Using the article on Windows 10 build 10240, please answer these short questions, marking your answers (a), (b) and (c).
(a) Which publication reports that build 10240 is the release to manufacturing version?
(b) By what percentage is Edge said to be faster than Chrome in WebKit Sunspider?
(c) What kind of subscription will the native Windows 10 Office apps require for editing documents on a Windows 10 PC or large tablet?

§ **Text under study**
--- START ---

Have you been testing Microsoft's new OS? You get the first crack at the essentially complete version

We are exactly two weeks away from the official release of Windows 10, although given Microsoft’s staggered upgrade plans, it doesn’t sound like every part of the OS launch will be in place on “day one.” Still, it’s reached an important milestone today.

The Verge reports that build 10240 of the operating system is Microsoft’s release to manufacturing (RTM) version, which will be sent to PC makers to put on their machines. Granted, with the release just two weeks away, Microsoft admitted earlier this week that Windows 10-loaded machines won’t be available on 29 July.

Microsoft didn’t acknowledge as much in its post about the new build, but noted that it’s “one step closer to what customers will start to receive on 29 July” – some last tweaks and updates are sure to come in these last two weeks. But testers are starting to receive that build now. It’ll likely roll out in the coming days, with Insider users in the “fast” update ring getting it pretty quickly.

How close is this build to the proper release? Well, the desktop watermark for the preview program is finally gone. Also, Microsoft says that the new Edge web browser has been significantly optimized, and that in various Javascript benchmarks, it’s beating both Chrome and Safari – Edge is 112% faster than Chrome in WebKit Sunspider, for example.

There is one notable downside to Windows 10’s imminent release, at least for preview testers: the native Windows 10 Office apps are about to lose their "Preview" tag, and in about a week, they’ll require a paid Office 365 subscription to edit documents on a Windows 10 PC or large tablet. The free ride is over, at least when it comes to productivity.

We’ve been using the Windows 10 preview for the past several months, and have been increasingly impressed with its enhancements – everything from Edge to Cortana implementation. Read our impressions for more on the impending release, and stay tuned for more on Windows 10.

--- END ---

§ **Source data**

--- START ---

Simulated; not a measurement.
{"formula": "Cs2OsCl6", "space_group": "I4/mmm", "property": "Bader charges", "method": {"name": "r²SCAN+rVV10, with Bader's analysis of the density", "program": "our DFT code", "known_error": "In our tests on over 100 crystals, our DFT code's and VASP's mean charges of an element differed by 0.01 e in the median, and by about 0.3 e at most, in perchlorates, where our DFT code's match a calculation with all the electrons."}, "notes": ["A Bader charge is not an oxidation state: in a salt it's usually smaller, and in an alloy it also counts how the atoms share the space.", "Our own script averages the atoms' charges, and gives any maximum of the density on a bond between two like atoms of a non-metal or metalloid to those atoms.", "The values leave out spin–orbit coupling.", "The remaining notes are on the crystal's structure and ground state.", "Without a U, the gap in r²SCAN+rVV10 of a compound with moments on an open d shell can be several times too narrow.", "The magnetic orders were compared without spin–orbit coupling, which is strong on Os, and can change which is lowest.", "r²SCAN+rVV10 can choose the wrong magnetic order, or give one to a crystal that really has none."], "caution": "The crystal's structure or ground state is in some doubt; see the notes after the results.", "structure": {"cell": {"a": 7.111, "c": 10.281}, "sites": [["Cs", "4d", 0, 0.5, 0.25], ["Os", "2a", 0, 0, 0], ["Cl", "4e", 0, 0, 0.2296], ["Cl", "8h", 0.2326, 0.2326, 0]], "relaxed_in": "r²SCAN+rVV10", "starting_structure": "a calculated one from the Open Quantum Materials Database"}, "values": {"mean_charges_e": {"Cs": 0.87, "Os": 1.52, "Cl": -0.54}, "mean_basin_volumes_Å3": {"Cs": 34.7, "Os": 13.7, "Cl": 29.2}}, "ground_state": {"method": "r²SCAN+rVV10", "program": "our DFT code", "energy_above_hull_meV_per_atom": 0, "magnetic_order": "antiferromagnetic"}, "notes_on_the_results": {"notes": ["The remaining notes are on the crystal's structure and ground state.", "By the formula's charges, its Os has four 5d electrons, and in an octahedron spin–orbit coupling usually leaves such an ion with no moment (J = 0). So the real crystal may well have no moments on Os, and no order of them. In our tests K₂OsBr₆ and Ba₂YIrO₆ kept their moments even with the coupling, though both are really non-magnetic (Warzanowski et al., doi:10.1103/PhysRevB.108.125120, 2023; and Hammerath et al., arXiv:1707.06027, 2017)."]}, "run_times": {"this_property": ["Our DFT code, r²SCAN+rVV10 single point with Bader charges (36 atoms, 48 k-points, spin-polarised): 26 min on 16 vCPUs (Intel Xeon)."]}}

--- END ---

§ **Output for this exercise**
(a) The Verge
(b) 112%
(c) A paid Office 365 subscription